NEW YORK, Nov 7 (Reuters) - A member of the Republican minority on the top U.S. securities regulator asked his colleagues on Tuesday to consider revising draft regulation on disclosing climate-related risks which has stoked fierce debate and expectations of lawsuits.
The Securities and Exchange Commission (SEC) has been wading through some 16,000 letters received in response to a proposal released in March 2022 that would force listed companies to formally report their greenhouse gas emissions and climate-related risks.
Mark Uyeda, one of two Republicans on the five-member SEC board, suggested in remarks prepared for an event in New York that the agency should consider starting the process again.

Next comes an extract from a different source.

DFT results

We ran GFN1-xTB (tight binding) on In at the Sn position in trigonal CGe6Sn [#156] (1 in every 4 substituted) and found that its density of electronic states g(E) within roughly 0.4 eV on either side of the Fermi level is 0.129 states/eV per atom.

We ran DFT (PBE) on hexagonal AlLiSr [#194] (remark: doubtful) and found that its density of electronic states g(E) within roughly 0.4 eV on either side of the Fermi level is 0.712 states/eV per atom.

"Before the Commission adopts any final rule that significantly deviates from the proposal, it should seriously consider re-proposing the rule with revised rule text and an updated economic analysis," the text of Uyeda's speech said.
The rule was originally expected earlier this year but the timetable is now unclear.
Uyeda has previously echoed the influential U.S. Chamber of Commerce lobby group in expressing concerns it would increase the cost of doing business.
It would need votes from three of the five commissioners to pass. Democrats, who currently outnumber their conservative opponents, have been broadly friendlier to environmental regulation in recent years.
SEC Chair Gary Gensler told reporters at an event in Washington that he had not yet reviewed Uyeda's comments.
"We've finalized a couple dozen rules and we do make modifications but we generally do adopt," Gensler said.
The current draft would in some cases ask companies to make difficult assessments of greenhouse gas emissions created throughout their supply chains, and to lay out risks like physical damage and disruption from severe weather events.